The Tate is rather less scary on the face of it, but potentially just as unsettling. I duly followed Doris Salcedo's Shibboleth along the turbine hall floor and then wandered the galleries. I tried to resist finding old friends and look at new stuff. I spent a long time watching animations by William Kentridge. They're beautifully made with drawings in charcoal and pastels (I think), each drawing changing and dissolving, as bits are erased and redrawn, leaving palimpsests behind them as characters or objects move about. The short films are set in South Africa in the 80s and 90s, surreally depicting the activities of an exploitative businessman called Soho Eckstein. One memorable image is in Mine (1991) in which the plunger of a cafetiere pushed down by Eckstein lounging in bed pushes down and down, becoming the mineshaft, drilling away and creating the structures of slavery - the infamous plan of a slave ship, a half built pyramid, the showers and bunks of the mine.

Finally, I went and stared at a Mark Rothko. I don't think I've ever done that before. I remember one of my OU tutors talking about Rothko and saying of sitting and staring at his paintings for a long time "The damn things move!". I can see what he means now. I didn't spend as long as I'd have liked, the gallery was closing, but as I stared and moved round the painting and looked at it from close to and far away and from different angles, it seemed to change and shift. The gallery blurb describes the paintings as 'brooding', which seems fitting. Next time you're in London, go!

*Saying that feels weird. London's my home town, but it's not home anymore, Cambridge is. Last night someone asked where I was from and I said Cambridge because that's where I live now. It's true, but it feels odd.

ETA: One lovely thing about the Horniman is its gardens. Green spaces in London are always special; this one is at the top of a hill, with a gorgeous view across London, has a bandstand and an enclosure with goats and geese and chickens and a rabbit and lots of bits of interesting garden and sculpture. I sat on a bench and ate my lunch admiring the view. It was a little bit cold and damp, but I sat on a plastic bag and braved the odd stares of parents with pushchairs and dog walkers.

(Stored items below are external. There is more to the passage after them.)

triclinic C5Ag5NIBr (space group P-1) by ML-HSE => predicted energy gap 0.67 eV
1L germanium selenide/AuIn2 (111) by ML-r2SCAN+rVV10 => work of adhesion W_adh for rigid separation 0.65 J m-2
VW2Mo (space group F-43m), (100) surface by ML-r²SCAN => surface energy per unit area 3.65 J m-2
Ca2VO4 (space group Pbam) by ML-HSE => ε∞ 4.09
Compound	Space group	Method	Effective mass of a hole (m*h) [m_e]
LaAuS2	Pbcm, no. 57	ML-r2SCAN	0.9
GdLaO2I2	P4mm	ML-r2SCAN+rVV10	1.1
Cs3K9Cr4O16F4	P-43m	ML-r2SCAN	17
C24H30Sr2Mo2O10	P-1, no. 2	ML-r2SCAN+rVV10	23
MgCaVO4	C2/m	ML-r2SCAN+U	8
Mg(BF4)F	C2/c, no. 15	ML-r2SCAN+rVV10	10
CuZnF5	C2/c, no. 15	ML-r2SCAN	2.5
CaSO4	P4_32_12, no. 96	ML-r2SCAN	7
Estimates from a network trained on simulations (not first-principles results).

Within ML-RPBE, the (001) surface of La5PTe4 [I4/mmm] is found to have a RPBE adsorption energy of O of -0.9 eV.

Within ML-RPBE, the (114) facet of Ga2Pt4Sr2As [I-4m2] is found to have an energy of adsorption of CO (GGA-RPBE) of -1.2 eV.

The (010) facet of Mg7Sc2N [Amm2] was studied in an ML model of the study of adsorption in HSE06+D4 (starting from r2SCAN's structures), where its adsorption energy of sulfur from HSE06 with the D4 dispersion correction equals -2.8 eV.

The (010) facet of TiHf2O6 [Pbcn] was studied in ML-r2SCAN, where its r2SCAN Ead(CO) equals -0.6 eV.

Ca6MgCu22 (space group R3m, #160) by ML-r2SCAN => ω_p 4.4 eV
Zr2Sn (space group C2/m) by ML-r2SCAN => ω_p 2.7 eV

Compound, Space group, Case, Method, Remark, Result
Bi(0001)/Ca5P3O12F(0001) junction, -, -, ML-r²SCAN+rVV10, this method failed a lab check, interface separation energy 0.27 J m⁻²
Ag, "Fm-3m, no. 225", dilute limit of Ti doping, ML-DFT-r2SCAN, -, solution enthalpy referenced to the pure solute element 0.60 eV
Ni9Ga2Al, "P4/mmm, no. 123", -, ML-DFT-r2SCAN, -, predicted band gap E_g 0.00 eV
Pm-3m HoTl(111) on P-3m1 La2O3(0001), -, -, ML-r²SCAN+rVV10, this method failed a lab check, interface separation energy 1.47 J m⁻²
Y3PtSi3, "C2/m, no. 12", -, ML-DFT-r2SCAN, -, plasma frequency ω_p 2.39 eV
Sr3Cu9Al2, Immm, -, ML-DFT-r2SCAN, -, formation energy from the elements -0.07 eV per atom
K2BaZnSi2Se5, "R32, no. 155", -, ML-DD-RSH-CAM with spin-orbit coupling, -, predicted band gap E_g 3.24 eV
a-Co57Fe19Nb24, -, -, ML-DFT-r2SCAN, a learned potential made the glass; the modulus is about 15% above a fully relaxed glass's, E 155 GPa
"Ccce AuSn4(001) on P-4m2 InGaAs2(100) [zincblende (110)], fit 2", -, -, ML-r²SCAN+rVV10 with HSE06 band edges, this method failed a lab check, n-type SBH 0.18 eV
C10H19Br2N3, "P21, no. 4", -, ML-r²SCAN+rVV10, -, predicted band gap E_g 4.15 eV
GaP(001) with a ZrNi overlayer, -, -, ML-r²SCAN with HSE06 band edges, this method failed a lab check, n-type SBH 1.02 eV
TlRaO3(0 0 1) surface, "I4/mcm, no. 140", -, ML-DFT-r2SCAN, -, workfunction 4.09 eV
ZnSrS2, "I-42d, no. 122", point defect Zn_S, ML-DD-RSH-CAM, further charges may be stable, (+/0) thermodynamic transition level above the valence band edge 2.64 eV
AuRh15O24, "C2, no. 5", -, ML-DFT-HSE06, -, predicted band gap E_g 0.95 eV
W6Mo5Cr(0 1 -1) surface, "P-1, no. 2", -, ML-DFT-r2SCAN, -, surface energy 3.38 J m⁻²
Ba4VAs3S8, C2, -, ML-r²SCAN+rVV10, -, predicted band gap E_g 0.76 eV
LaMg2(100)/PbTi3O7(001) contact, -, -, ML-r²SCAN+rVV10 with HSE06 band edges, this method failed a lab check, n-type SBH 0.40 eV
PHS2, "Pna21, no. 33", -, ML-r²SCAN+rVV10, -, "average lattice thermal conductivity κ_L at 300 K without isotope scattering (Boltzmann transport equation, r2SCAN) 2.15 W/(m K)"
InGaAs2–a-YO1.29N0.14 interface, -, -, ML-r²SCAN with hybrid band edges, a learned potential made the glass; this method failed a lab check, ΔE_c (barrier for electrons) 2.30 eV
melt-quenched amorphous Li38S18Si11Te33, -, -, ML-r²SCAN+rVV10, a learned potential made the glass, formation energy per atom -0.65 eV per atom
melt-quenched amorphous Al0.82P0.18O1.68, -, -, ML-r²SCAN+rVV10, a learned potential made the glass, E 128 GPa
Y10TaCu2SnSe10, "P-3m1, no. 164", -, ML-PBEsol+SOC, -, electrical resistivity at 300 K 89 μΩ-cm
Ag3Se2, R32, -, ML-DFT-r2SCAN, -, predicted band gap E_g 0.00 eV
O11H9N3, "P-1, no. 2", -, ML-DFT-HSE06, -, predicted band gap E_g 5.13 eV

Estimates, from a fitted model

# ML-estimated formation enthalpy [eV atom⁻¹]; ML-estimated volume per atom V₀ [Å³]
Na2FeSnS4 is -0.91 23.8
KBeF3 is -3.42 14.19
Cl3In is -1.40 26.5
Ti2Ni3Si is -0.64 12.68
AlRhS3 is -0.91 16.80
NdSI is -2.11 32.3
LuSeI is -1.82 33.0
Fe0.85Zn0.15O is -1.52 10.41
Al(BH4)3 is -0.03 10.26
Tb2W2O7 is -2.91 12.46
Na2Mg2SiO5 is -2.86 12.15
Tl2FeS4 is -0.38 24.9
Si2P2Se6 is -0.37 24.3
ZnAg4S3 is -0.30 19.67
Pd3Co7 is -0.02 12.31
ZnOP0.0792As0.0008 is -1.81 12.24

formula  symmetry  case  theory  remark  result
a-Sc27.7Si10.2O62  -  -  an ML model of a learned potential  -  mass per unit volume 3.46 g cm⁻³
RbK2AmV2O8  P-3m1, no. 164  -  ML-G0W0 with spin-orbit coupling  -  predicted Eg 3.19 eV
a-Al–Si–Ta–O–N (27.9 at.% Al, 12.1 at.% Si, 1.7 at.% Ta, 35 at.% O and 23.4 at.% N)  -  -  ML-r2SCAN meta-GGA  a learned potential made the glass  predicted electronic band gap taking tail states into account 3.07 eV
C28H36N2  P-1  (001) surface  ML-r²SCAN+rVV10  -  ionization energy 4.20 eV
LaCrO4  I4_1/amd, no. 141  neutral missing O atom (v_O), at the O-rich extreme  ML-r²SCAN+U  -  formation enthalpy 4.09 eV
N-terminated diamond(111) with a Hf overlayer  -  -  ML-r²SCAN with HSE06 band edges  this method failed a lab check  electron injection barrier 3.28 eV
CsK2H3  P-3m1, no. 164  -  ML-r²SCAN+rVV10  -  hole effective mass mh* 1.18 m₀
TiCr5Ga2  P-4m2, no. 115  -  ML-r2SCAN meta-GGA  -  Drude plasma frequency 2.34 eV
Cd4Ru3O10  C2/m, no. 12  -  ML-PBEsol+U  without LO-TO splitting  highest phonon wavenumber at q = 0 (without LO–TO splitting) 677 1/cm
Fddd TiGe2(111) on R-3m AgScO2(01-12)  -  -  ML-r²SCAN+rVV10  this method failed a lab check  interfacial work of separation 0.95 J m⁻²
Hf2Nb3Ge4  Pnma  (001) surface  ML-r2SCAN meta-GGA  -  surface energy γ 1.93 J m⁻²
Ni4Rh2GaSi  P-4m2, no. 115  -  ML-r2SCAN meta-GGA  -  predicted Eg 0.00 eV
TbFe2Co4Ir6  P-3m1  (0001) surface  ML-r2SCAN meta-GGA  -  surface energy γ 2.10 J m⁻²
rhombohedral KLaO2(10-14)/DyOCl(001) (P4/nmm) interface  -  -  ML-r²SCAN+rVV10 with HSE06 band edges  4f levels left out  hole barrier from KLaO2 into DyOCl 3.36 eV
Zr3Ga4C6  R-3m, no. 166  Ga–Zr exchange defect, charge: 0  ML-r2SCAN meta-GGA  -  defect formation energy E_form of a closely spaced antisite pair 3.27 eV
Tl4SnSe4  P21/c  -  ML-r²SCAN+rVV10  -  predicted Eg 1.42 eV
orthorhombic Bi2MoO6(110) on top of cubic SrO(100), coincidence cell 2  -  -  ML-r²SCAN+rVV10  this method failed a lab check  interfacial work of separation 0.81 J m⁻²
amorphous In21Ga17Si16Te46  -  -  ML-r²SCAN+rVV10  a learned potential made the glass  Young's modulus 33.0 GPa
Bi8GeF6  C2/m, no. 12  (2 0 -1) slab  ML-r2SCAN meta-GGA  -  ionization energy 4.80 eV
In2TeSeS  P2_1/m, no. 11  (1 0 1) slab  ML-r²SCAN+rVV10  -  ionization energy 5.95 eV
NdTi8O7  Cmmm, no. 65  O interstitial migration, path: the easiest  ML-r²SCAN on a learned potential's paths  -  migration barrier Em 1.70 eV
In3Pd4Au2Se9  R-3m, no. 166  -  an ML model of the bands' velocities (r²SCAN, with PBEsol's spin-orbit correction)  -  ħω_p (r²SCAN) 2.35 eV
amorphous Si74Sn26 oxide  -  -  ML-r²SCAN+rVV10  a learned potential made the glass  Young's modulus 68 GPa
MgS1−xSex (x = 0.125)/HgxMg1−xS (x = 0.125) interface, (001) orientation, at the in-plane lattice constant of InP  -  -  ML-HSE06 + SOC  this method failed a lab check  hole barrier from MgS0.875Se0.125 into Hg0.125Mg0.875S -0.17 eV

Approximate values from a learned model for possibly hypothetical materials

Calculations on Ca2NiCoO6 (P312) with ML-r²SCAN+U and HSE06 yield a clamped-ion dielectric permittivity ε(∞) of 6.1.
With ML-HSE06, we obtain for Ca3Cu2O5 (Immm) a clamped-ion dielectric permittivity ε(∞) of 4.5.
Calculations on Ca3CoON2 (P4/mmm) with ML-HSE06 yield a clamped-ion dielectric permittivity ε(∞) of 5.0.
With ML-r2SCAN, we obtain for NaTlBaO3 (C2/c) a clamped-ion dielectric permittivity ε(∞) of 4.4.
Calculations on AgC2Sb2H4O (P-1) with ML-r²SCAN and r²SCAN+rVV10 yield a clamped-ion dielectric permittivity ε(∞) of 6.1.
With ML-r2SCAN, we obtain for Zn2SnGeSb4 (I-4) an optical dielectric constant calculated with r2SCAN of 18.
With ML-r2SCAN, we obtain for Li2AcAlTe2S2 (P-1) an optical dielectric constant calculated with r2SCAN of 5.4.
With ML-r2SCAN, we obtain for β-strontium aluminate (P6_3) a clamped-ion dielectric permittivity ε(∞) of 2.8.
Calculations on Hg5B4Se7S4 (P-1) with ML-r2SCAN yield a clamped-ion dielectric permittivity ε(∞) of 7.2.
With ML-r2SCAN, we obtain for MnGaSiTe4 (I-4) an optical dielectric constant calculated with r2SCAN of 9.
Calculations on LaY2AlO6 (Cmc2_1) with ML-HSE06 yield a clamped-ion dielectric permittivity ε(∞) of 3.6.
Calculations on CoV2O6 (cobalt metavanadate) (R-3m) with ML-r²SCANh yield a clamped-ion dielectric permittivity ε(∞) of 4.9.
Calculations on La6Ge5P4Se24 (Fd-3m) with ML-HSE06 yield a clamped-ion dielectric permittivity ε(∞) of 7.9.
Calculations on Cu2MgTiO4 (C2/m) with ML-r²SCAN+U and HSE06 yield a clamped-ion dielectric permittivity ε(∞) of 5.2.
Calculations on ordered Zr0.5Hf0.5O2 (C2/c) with ML-r2SCAN yield a clamped-ion dielectric permittivity ε(∞) of 4.8.
Calculations on Bi3Ge2AsTe8 (C2/m) with ML-r2SCAN yield a clamped-ion dielectric permittivity ε(∞) of 26.
With ML-r²SCANh, we obtain for Al2SnTe (I-42d) a clamped-ion dielectric permittivity ε(∞) of 11.
Calculations on Bi12GeO20 (I23) with ML-HSE06 yield a clamped-ion dielectric permittivity ε(∞) of 5.3.
Calculations on YBS3O12 (C2/c) with ML-r2SCAN yield a clamped-ion dielectric permittivity ε(∞) of 2.5.
Calculations on BaFe2PdO6 (R3) with ML-r²SCAN+U and HSE06 yield a clamped-ion dielectric permittivity ε(∞) of 6.7.
Calculations on La2MgWO6 (P-1) with ML-r²SCAN+U and HSE06 yield a clamped-ion dielectric permittivity ε(∞) of 4.6.
Calculations on TaSi4Mo4O20 (Cc) with ML-HSE06 yield a clamped-ion dielectric permittivity ε(∞) of 4.2.
With ML-HSE06, we obtain for Ag2AlBSe4 (I-4) a clamped-ion dielectric permittivity ε(∞) of 6.6.
With ML-r²SCAN+U and HSE06, we obtain for Sr4Mg2V3CrMo2O18 (P-1) a clamped-ion dielectric permittivity ε(∞) of 5.7.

# Values estimated by a neural network for real and hypothetical materials

We ran ML-r2SCAN on monoclinic YScBe₂Al₃Ga₂Pt₈ [C2] and found that its enthalpy of formation is -1.00 eV/atom.
We ran ML-r2SCAN on the interface between crystalline Pb and a-HfSiO₄ (remark: a learned potential made the glass; this method failed a lab check) and found that its WF_eff is 4.26 eV.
| Compound | Symmetry | Case | Functional | Remark | (+/0) CTL above the VBM [eV] |
|---|---|---|---|---|---|
| orthorhombic N13NdTi9 | Pna21, orthorhombic | Si at the N position (Si_N) | ML-HSE06 hybrid DFT | further charges may be stable; 4f levels left out | 1.61 |
| tetragonal Al8As7Sb | I422, tetragonal | antisite Sb on the Al sublattice (Sb_Al) | ML-r2SCAN with HSE06 band edges | further charges may be stable | 0.98 |
| monoclinic NbO6SnTa | Cc, monoclinic | Ta self-interstitial (Ta_i) | ML-r2SCAN with HSE06 band edges | further charges may be stable | 2.65 |
| tetragonal Al6Li3P5S14Sc2 | I-4m2, tetragonal | antisite S on the Al sublattice (S_Al) | ML-HSE06 hybrid DFT | further charges may be stable | 0.47 |
| orthorhombic Al3CaO7Y | Cmm2, orthorhombic | missing O atom (V_O) | ML-HSE06 hybrid DFT | further charges may be stable | 3.81 |
| monoclinic MgO4Zn3 | Cm, monoclinic | Cl at the O position (Cl_O) | ML-HSE06 hybrid DFT | further charges may be stable | 3.04 |
| ZnTiN2 | P21 | N vacancy | ML-r2SCAN with HSE06 band edges | further charges may be stable | 2.34 |
| monoclinic Ag2Al2S3Se | C2, monoclinic | Sr at the Ag position (Sr_Ag) | ML-HSE06 hybrid DFT | further charges may be stable | 2.88 |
Neural-network predictions

Mo24Si7P (Im-3); ML-r²SCAN+rVV10; average linear thermal expansivity at T = 300 K: 6 ppm/K
amorphous BTmO3 on GaAs; ML-r²SCAN with hybrid band edges (remark: a learned potential made the glass; this method failed a lab check; 4f levels left out); conduction band offset (CBO, barrier for electrons): 2.8 eV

ML estimates for real and hypothetical materials (not simulated directly).

1. cubic Sc-Al-Zn-Cu compound Sc5Al3Zn2Cu30 in Pm-3, No. 200: ML-r2SCAN predicted bandgap 0.00 eV
2. orthorhombic OsOF in Pmmn, No. 59: ML-r2SCAN predicted bandgap 0.00 eV
3. orthorhombic CeSI (cerium sulfide iodide) in Pbca, No. 61: ML-r²SCAN+rVV10 predicted bandgap 0.82 eV
4. monoclinic C11H8HgI3As3O in C2/m, No. 12: ML-r²SCAN+rVV10 predicted bandgap 1.92 eV
5. monoclinic C8H5FN2O2 in P21/c, No. 14: ML-r²SCAN+rVV10 predicted bandgap 2.55 eV
6. cubic TbBa2SbO6 in Fm-3m, No. 225: ML-r2SCAN (remark: 4f levels left out) predicted bandgap 4.79 eV
7. tetragonal ordered Zn0.875Hg0.125Te0.5S0.5 in P-4m2, No. 115: ML-r²SCAN+rVV10 predicted bandgap 1.16 eV
8. tetragonal Mn7GeO12 in I41/acd, No. 142: ML-r²SCAN+U predicted bandgap 0.31 eV
9. triclinic ordered Sc1.5In1.5NO3F8 in P-1, No. 2: ML-r2SCAN predicted bandgap 4.22 eV
10. rhombohedral Y10InGe2Bi9 in R3m, No. 160: ML-r²SCAN+rVV10 predicted bandgap 0.00 eV
11. tetragonal TiMoSi2 (titanium molybdenum silicide) in P4/mbm, No. 127: ML-r2SCAN predicted bandgap 0.00 eV
12. orthorhombic La4In3Si (lanthanum indium silicide) in Pmm2, No. 25: ML-r2SCAN predicted bandgap 0.00 eV
13. orthorhombic Pb2SBr2 in Cmcm, No. 63: ML-r²SCAN+rVV10 predicted bandgap 2.01 eV
14. Cu11Ge18H22Br3O3 in P21/c: ML-r²SCAN+rVV10 predicted bandgap 0.46 eV
15. orthorhombic Er-Pt-Au compound Er2PtAu in Pmc21, No. 26: ML-r2SCAN (remark: 4f levels left out) predicted bandgap 0.00 eV
16. triclinic Ba2Y2Ga4O11 in P-1, No. 2: ML-r2SCAN predicted bandgap 3.95 eV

## Cu4Zn8Sr2BaO15 [Cc], neutral O-site vacancy, O-rich
ML-r2SCAN results
defect formation energy: 2.60 eV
## Hf5SrGe3H9 (space group P-3m1)
ML-DFT (r2SCAN) results
bulk elastic modulus: 107 GPa

## Rb3NbO4 (space group Imm2)
ML-r2SCAN+rVV10 results
bulk elastic modulus: 30.7 GPa

## Bi2CsSi2Te2 (space group P-3m1), (01-12) facet
ML-DFT (r2SCAN) results
work function Φ: 3.86 eV

## MgSe(100)/TiO2(110) (P42/mnm)
ML-r2SCAN+rVV10 results
remark: this method failed a lab check
work of separation W_sep: 0.55 J/m^2

## C8H22I6N2Sn (space group P21/c)
ML-r2SCAN+rVV10 results
formation energy from the elements: -0.26 eV atom⁻¹

## Er5Si3 contact on β-Ga2O3(001)
ML-r2SCAN with HSE06 band edges results
remark: this method failed a lab check; 4f levels left out
n-SBH: -0.12 eV

## FeRh2Pt5 (space group Fmmm), (001) surface
ML-DFT (r2SCAN) results
work function Φ: 5.22 eV

## HfTi4Nb5Al2Co4 (space group I-4m2)
ML-DFT (r2SCAN) results
intraband plasma frequency: 2.27 eV

## largely disordered TiPt on amorphous HfO2
ML-DFT (r2SCAN) results
remark: a learned potential made the glass
work per unit area to separate the interface without relaxation: 3.92 J/m^2

## Sn9PbO20 (space group R3)
ML-DFT (r2SCAN) results
r2SCAN electronic dielectric constant: 4.55

## Be2BO3Cl (space group P63/m), neutral missing O atom (v_O), O-rich
ML-DFT (r2SCAN) results
E_form: 6.99 eV

## Zr (space group P63/mmc), dilute Si impurity
ML-DFT (r2SCAN) results
heat of solution with respect to the pure elemental solute: -0.98 eV

## InRh2Ba2 (space group C2/c), (11-1) facet
ML-r2SCAN+rVV10 results
surface formation energy: 0.79 J/m^2

## Rb2Li2Tl2InGaSe8 (space group P1)
ML-r2SCAN+rVV10 results
G: 10.4 GPa

## ErH2 contact on Si(100), with C segregation
ML-r2SCAN with HSE06 band edges results
remark: this method failed a lab check; 4f levels left out
n-SBH: 0.12 eV

## Sn2TaFe3Ba3O14 (space group P321)
ML-hybrid DFT (HSE06) results
ε_inf: 3.76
# Estimates from a network trained on simulations for materials that may not exist

With ML-r2SCAN+D4, we obtain for As2Se2S(101) surface (Pnma) a surface energy σ of 0.2 J m⁻². Calculations on the (111) surface of Fe3NiRh2 (Cmmm) with ML-r2SCAN yield a surface energy σ of 2.4 J m⁻². Calculations on Na3Y3Si2GeO12 (Pnma) with ML-r2SCAN yield a Tr(κL)/3 of the isotopically pure material at 300 K (BTE, r2SCAN functional) of 2.7 W m-1 K-1. Calculations on TbNb3Se6(10-10) surface (P63/mcm) (from the bulk band edges) with ML-HSE06 (remark: 4f levels left out) yield a valence band maximum below the vacuum level of 4.5 eV.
Values estimated by a neural network (not calculations):

We ran ML-r2SCAN and r2SCAN+rVV10 on Cs2AgMg2F7 (P-6, No. 174) and found that its lattice contribution to the static dielectric constant is 5.1.
We ran ML-r²SCAN on BeAl2Zn3Si2 (P3m1) and found that its ρ × λ (worst axis) is 18.1 ×10⁻¹⁶ Ω m².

Another lovely thing is the aquarium, which was full of very small primary school children getting excited at fish and crabs and frogs (especially the bright blue poison arrow frogs.) My favourite thing in the whole museum is the jelly fish tank. There's a large white rectangular window with curved corners, inside which white moon jellyfish swim around against a deep blue background, illuminated by blueish (maybe UV?) light. The effect is simple, beautiful and abstract, fitting these gorgeous, otherworldy creatures.

4 comments:

Anonymous said...

WHAT A LOVELY DAY YOU HAD. sorry caps lock on. I would have loved to come with you but actually had plenty of stuff to do not least cleaning the bedroom. Maybe we could have a Thursday together sometime though.

Anonymous said...

On the subject of Rothko, I remember my first ever visit to the Tate (as it was then), as a highly opinionated teenager who thought all modern art was rubbish, and seeing the Rothko room (do they still have a Rothko room?), and it was this that stood out for me as the epitome of the kind of modern rubbish anyone could do. It was only about 10 years later when I realised that the only thing I remembered about that first visit was the Rothko room, that I radically revised my opinion, and the next time I went to the Tate I spent as long as I could just sitting in the Rothko room. One of those special moments. I'm not sure I'd say they move, I think they make me feel like I'm moving, even when I'm sitting still. They kind of pull you in. But they certainly brood - maybe even bode ('I would croak like a raven. I would bode. I would bode' to throw in entirely randomly a bit of Shakespeare).
And now I have a Rothko calendar in my room this year!
Funnily enough, last time I went to Tate Modern, as a highly opinionated adult, I ended up thinking all modern art is rubbish, and in this case, nothing at all stood out in my memory. But maybe that's just age!!

Pig wot flies said...

Yep, there's still a Rothko room, with atmospheric low lighting.
The last time I went to the Tate before this time I went round some of the surrealist stuff, which I feel like I know quite well, to see how they'd hung it this time round. I ended up deciding I'd grown out of surrealism. It appeals to angsty teenagers, but coming back to it, it feels like a one level joke. Whereas the Rothkos bear looking and relooking and spending time with.

Anonymous said...

Glad there's still a Rothko room, I think that was a condition of the original gift! I hated Tate Modern last time I was there, if I don't see another tedious pretentious talent-less installation before I die it won't be long enough!! (is that a bit harsh?!!) I still like some surrealism, always had a soft spot for bits of Dali, even if he is completely mad.